### [PROBLEM DETAILS]
In the material below, find each line with the string "splitting" and copy it.

### [EXTRACTED ENTRIES]

ordered AlP$_{0.5}$As$_{0.5}$ (space group Pmn2$_{1}$) by DFT-PBEsol (remark: without LO-TO splitting) -> highest-frequency Γ mode without LO–TO splitting 426 cm^-1
Pt7Cu (space group Fm-3m) by DFT-PBEsol -> cell volume per atom 14.6 Å3/atom [observed: volume 14.77 Å³/atom (diffraction)]
ordered PdSe$_{0.75}$S$_{1.25}$ (space group R3), -0.8% (0001) biaxial strain by DFT-r2SCAN -> cell volume per atom 18.3 Å3/atom
L12 Fe3Pd (space group Pm-3m), at 3 GPa by DFT-PBEsol -> N(E) within ~0.2 eV of E$_{F}$ 1.065 states/eV per atom, mean carrier speed at the Fermi energy 2.886 10⁵ m/s, spin polarization near the Fermi level -75.77 %, maximum spin magnetic moment on a single atom 2.771 Bohr magnetons
In3GaN4 (space group R3m) by DFT-r2SCAN -> cell volume per atom 14.6 Å3/atom
FeBiSc$_{2}$O$_{6}$ (space group R3) by DFT-PBEsol -> maximum spin magnetic moment on a single atom 3.932 Bohr magnetons
ordered MoS$_{0.5}$Se$_{1.5}$ (space group P$\bar{3}$m1), ordered P$\bar{3}$m1 structure with 20% unlike-atom pairs by PET-OMAD-S+D3(BJ) (machine-learned potential) -> cell volume per atom 18.0 Å3/atom
cubic Ba2BiTaO6 (space group Fm-3m), +1% uniaxial strain along [111] by DFT-PBEsol -> electron band mass 0.67 m₀
Nb$_{2}$CO (space group R$\bar{3}$m), uniaxial strain ∥ [1$\bar{1}$00]: -1% by DFT-PBEsol -> cell volume per atom 11.2 Å3/atom
SnZnLi$_{2}$Se$_{4}$ (space group I$\bar{4}$), +1% (001) biaxial strain by DFT-PBE -> out-of-plane strain ε$_{⊥}$ for the (001) orientation -1.218 %
SnGeSb$_{2}$S$_{5}$ (space group R3m) by rev-vdW-DF2 -> cell volume per atom 24.0 Å3/atom
S (space group Pm$\bar{3}$m) by DFT-PBEsol -> bulk elastic modulus 99 GPa [observed: S (orthorhombic, Fddd): bulk modulus 7.7 GPa]
CoCs$_{3}$Br$_{5}$ (space group I4/mcm) by DFT (LDA) -> ΔH$_{f}$ -1.64 eV/atom
MoSeTe, two-dimensional (2D) nanosheet, uniaxial strain of +0.75% in the sheet plane, transverse to the shortest primitive vector by revPBE -> electron band mass 0.59 m₀
Cs2AuInBr6 (space group I4/mmm) by DFT-r2SCAN (remark: doubtful: it includes the strain energy of another functional's geometry) -> ΔH$_{f}$ -1.38 eV/atom
VKTeO$_{4}$ (space group P6$_{3}$) by PBE+U -> net magnetic moment μ 0.29 μB/atom
Ni$_{7}$Fe (space group C2/m) by DFT-PBE -> N(E) within ~0.2 eV of E$_{F}$ 1.191 states/eV per atom, spin polarization near the Fermi level -73.17 %, maximum spin magnetic moment on a single atom 2.937 Bohr magnetons
Se (space group P3121) by DFT (LDA) (remark: doubtful: the gap is so narrow that the bands may be inverted) -> electron band mass 0.05 m₀
FeBi$_{2}$ScO$_{6}$ (space group R3) by PET-OMat-S (machine-learned potential) -> lowest Γ-point phonon frequency excluding acoustic modes (imaginary reported as negative) 81.72 cm^-1
GaAu$_{2}$Gd$_{2}$P (space group P$\bar{6}$m2), 6 GPa by PET-OMat-S (machine-learned potential) -> cell volume per atom 20.1 Å3/atom
Bi$_{2}$Al$_{4}$AsSb (space group P$\bar{4}$2m) by DFT (LDA) -> bulk elastic modulus 55 GPa
Al$_{2}$PdLi (space group Fm$\bar{3}$m) by DFT (LDA) -> N(E) within ~0.2 eV of E$_{F}$ 0.221 states/eV per atom, mean carrier speed at the Fermi energy 10.75 10⁵ m/s
AlCuCo (space group P3m1) by SevenNet-0 (machine-learned potential) -> lowest Γ-point phonon frequency excluding acoustic modes (imaginary reported as negative) 111.2 cm^-1
InTe (space group P63/mmc), -3.6% biaxial strain in the (0001) plane by PBEsol+D3(BJ) -> strain energy 19.94 meV/atom, mean in-plane stress σ$_{∥}$ (positive = tensile) -2.834 GPa
PtSnHfSe$_{6}$ (space group P3m1), uniaxial strain ∥ [1$\bar{1}$00]: -1% by SevenNet-0+D3(BJ) (machine-learned potential) -> strain energy 0.482 meV/atom, axial stress under uniaxial loading (tensile positive) -0.650 GPa
ReWO$_{6}$, two-dimensional (2D) nanosheet by PET-MAD-S 1.6 (machine-learned potential) -> lowest Γ-point phonon frequency excluding acoustic modes (imaginary reported as negative) 54.14 cm^-1
Te$_{2}$V$_{2}$O$_{9}$ (space group Fdd2), +1% (001) biaxial strain by PET-MAD-S 1.6 (machine-learned potential) -> strain energy 0.664 meV/atom, mean in-plane stress σ$_{∥}$ (positive = tensile) 0.769 GPa
AlFeF$_{5}$ (space group Immm) by DFT-PBEsol -> maximum spin magnetic moment on a single atom 3.313 Bohr magnetons
ordered InTe$_{0.5}$Se$_{0.5}$ (space group R3m) by PBE+D3(BJ) (remark: without LO-TO splitting) -> highest-frequency Γ mode without LO–TO splitting 210 cm^-1
GaS, two-dimensional (2D) nanosheet, uniaxial strain of +1.5% in the sheet plane, transverse to the shortest primitive vector by DFT-PBEsol -> thickness between the outermost atoms 4.596 angstrom, longest Ga–neighbour distance in the first coordination sphere 2.435 angstrom, in-plane lateral strain -0.348 %
LiNi3Cu3Sn (space group Amm2) by DFT-r2SCAN -> ΔH$_{f}$ -0.02 eV/atom
MgHgZnTe3 (space group Imm2), -2% uniaxial strain along [010] by DFT (LDA) -> hole effective mass m$_{h}$* harmonically averaged over directions 0.152 m₀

## thermal atomic layer deposition of Mo3Si from MoF5, followed by SiHCl3 and then H2, on the Si-terminated Mo3Si(110) surface, doses: 10 Pa for 2 s then 100 Pa for 10 s then 100 Pa for 10 s, with 5 s purges
a mean-field microkinetic model on RPBE//rev-vdW-DF2 (worse than guessing on published processes) results
remark: this model missed its lab check; growth from the precursor alone may be false; some by-products' volatility is assumed; saturation is unsure, as dense layers rebuild the surface; etching; that may be false, as this functional puts deposition too far uphill; etching may be this functional's error
net Mo growth per cycle (300 °C): -0.44 atoms/nm²
net Si growth per cycle (300 °C): -0.15 atoms/nm²

## ZrO2 in the amorphous state, reaction Zr-O + NH3 → Zr-NH2 + H-O of one molecule with one Zr-O bond, at one 2.03 Å bond picked for a low transition state, with the attacked Zr bonded to 7 O, and the leaving O to 3 Zr at angles of 106° and 110° to the bond, with the molecule beside it, before it reacts
r2SCAN+rVV10 results
remark: a learned potential made the glass; other bonds change too
Bader charge of the attacked Zr: 2.64 e
Bader charge of the leaving O: -1.29 e
Bader charge of the molecule's N: -1.40 e
Bader charge of the transferred H: 0.47 e

## isolated neutral Pb–Bi diatomic system, lowest electronic state found, relative to the separate atoms
scalar-relativistic ωB97M-V results
remark: not checked against measurements; lacks spin-orbit coupling, which matters here
interaction energy (2 Å apart): 4.727 eV
interaction energy (2.2 Å apart): 0.616 eV
interaction energy (2.4 Å apart): -1.012 eV
interaction energy (2.6 Å apart): -1.764 eV

## amorphous 2:2:1 indium-gallium-zinc oxide, In atom (neighbours O at 2.08, 2.18, 2.19 and 2.22 Å; H at 1.76 Å; nearest metal In at 3.30 Å; 1.76 Å from the defect) at interstitial H (charge -1; as H on metal; nearest metals In at 1.8 Å, In at 2.0 Å, Ga at 2.8 Å, In at 3.1 Å and Zn at 3.2 Å)
LAK on r2SCAN geometries results
remark: such values missed their lab check, which had only other elements; a learned potential made the glass; usually not the lowest form at this charge; the sign means little, as η is near 1
quadrupole coupling C_Q of ¹¹⁵In: 355 MHz
field-gradient asymmetry η: 0.94

## manganese on the Co sublattice at the Σ11 (113)[1-10] symmetric tilt grain boundary in fluorite CoSi2, 2.13 solute atoms per nm²
DFT-LDA results
remark: the functionals differ on the solute's moment
magnetic moment of the Mn solute: 0.61 μB

## gas-phase dissociative electron attachment e⁻ + SiH(OMe)3 → SiH(OMe)2 + OCH3⁻
B2GP-PLYP-D3(BJ)//ωB97X-D3(BJ) results
remark: not checked against measurements
thermochemical threshold energy at 0 K: 3.69 eV

## wurtzite Al0.75Sc0.25N alloyed with Ca and Si at 4.17% and 4.17% of the cation sites, respectively, stress-free, one quasi-random Al32Sc12Si2Ca2N48 cell
DFT-LDA results
static permittivity perpendicular to c (at fixed strain): 9.71
static permittivity along c (at fixed strain): 13.03

## the first transition state in the aqueous cleavage of the Si-N bond of Si(NH2)2(OH)-NHSiH3 (a cluster model of silicon nitride) by HF with H3PO4, 3 further explicit waters, etchant at 1 mol/L, its parts already together, associative path; at this point: Si-F forms
ωB97M-V/SMD//B3LYP-D4 results
remark: the vibrations don't confirm a saddle
Si-N Wiberg bond order (bond to the leaving group): 0.88
intrinsic atomic orbital charge on the central Si: 1.88 e
intrinsic atomic orbital charge on the leaving N: -1.19 e

## RuO4 adsorbate on the (010) face of fluorinated β-Ga2O3, 2.9 terminal F/nm² and 8.7 bridging F/nm², coverage 0.73 per nm², intact
RPBE-D3//r2SCAN+rVV10 results
remark: not checked against measurements; the surface is metastable, as it has a lower form
adsorption energy (negative if bound): -0.69 eV

## a free-standing (110) film of 10 cation layers cut from anatase (I41/amd) TiO2, bare
r2SCAN+rVV10 results
remark: the same calculation in HSE06 missed its lab check; the k-mesh can miss a band edge
ionisation energy (from the bulk band edge, mean of both faces): 7.27 eV

## aqueous-phase Si–H bond breaking induced by OH⁻ in the Si(SiH3)(SnH3)(OH)–H cluster representing SiGeSn, 3 further explicit waters, etchant at 1 mol/L, associative path
ωB97M-V/SMD//B3LYP-D4 results
remark: this method missed its lab check; the change with temperature is unreliable
Gibbs energy barrier at 80 °C (largest rise from the reactants or any minimum reached first): 57.0 kJ/mol
log10 of the Eyring rate per bond in s⁻¹ (80 °C, 1 mol/L of etchant): 4.4

## wurtzite AlN with Mg on 8.33% of the cation sites and Zr on 8.33% of the cation sites, (0001) film at +2% biaxial strain, one quasi-random Al40Mg4Zr4N48 cell
DFT-LDA results
remark: not checked against measurements
static permittivity perpendicular to c (at fixed strain): 9.26
static permittivity along c (at fixed strain): 12.63

## IGZO (InGaZnO4) in P2/m, V_{O}–V_{Ga}, with its cations ordered, on the O site with 2 Ga + 2 Zn neighbours at a mean 2.03 Å, net spin 1 μB at charge +2 and 2 μB at charge +1, in a metastable form at charge +1
DD-r2SCAN results
remark: one charge is never the lowest (negative U); such barriers missed their lab check, and real ones can be far lower
classical capture barrier from the configuration-coordinate curves (hole capture at charge +1): 0.86 eV

## (0001)-cut slab of B4 (wurtzite, P63mc) ZnO with 6 cationic layers and vacuum on both sides, 2×2 cell, with 2 × (Cl⁻ added on the positive face and H⁺ added on the negative face) per 36 Å² cell
r2SCAN+rVV10 results
remark: not checked against measurements
mean bond length in cation layer 1 (counted from the polarization's positive face): 2.130 Å
mean bond length in cation layer 2 (counted from the polarization's positive face): 1.974 Å
mean bond length in cation layer 3 (counted from the polarization's positive face): 1.972 Å
mean bond length in cation layer 4 (counted from the polarization's positive face): 1.971 Å
mean bond length in cation layer 5 (counted from the polarization's positive face): 1.972 Å
mean bond length in cation layer 6 (counted from the polarization's positive face): 1.956 Å

## wurtzite aluminum nitride, V_{Al}–Mg_{Al}, in the lowest form on its migration path
GGA-PBEsol results
remark: the pair may not be bound; a rival form or path lies close; not checked against measurements
relaxation volume (charge -4, Fermi level at the valence band top): 12.6 Å³
relaxation volume (charge -4, Fermi level at the conduction band bottom): -13.8 Å³

## Sb_Al in Al3Ta(110) (Al termination, depth 1.1 Å), Sb relaxes off the site
rev-vdW-DF2 results
remark: this method missed its lab check on pure metals
substitution energy (Sb taken from gaseous SbH3 minus 3/2 H2, Al returned to solid Al): -0.61 eV
segregation energy (from the like site 4.0 Å deep, negative if this site is favored): -1.04 eV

### [RESULT BELOW]
ordered AlP$_{0.5}$As$_{0.5}$ (space group Pmn2$_{1}$) by DFT-PBEsol (remark: without LO-TO splitting) -> highest-frequency Γ mode without LO–TO splitting 426 cm^-1
ordered InTe$_{0.5}$Se$_{0.5}$ (space group R3m) by PBE+D3(BJ) (remark: without LO-TO splitting) -> highest-frequency Γ mode without LO–TO splitting 210 cm^-1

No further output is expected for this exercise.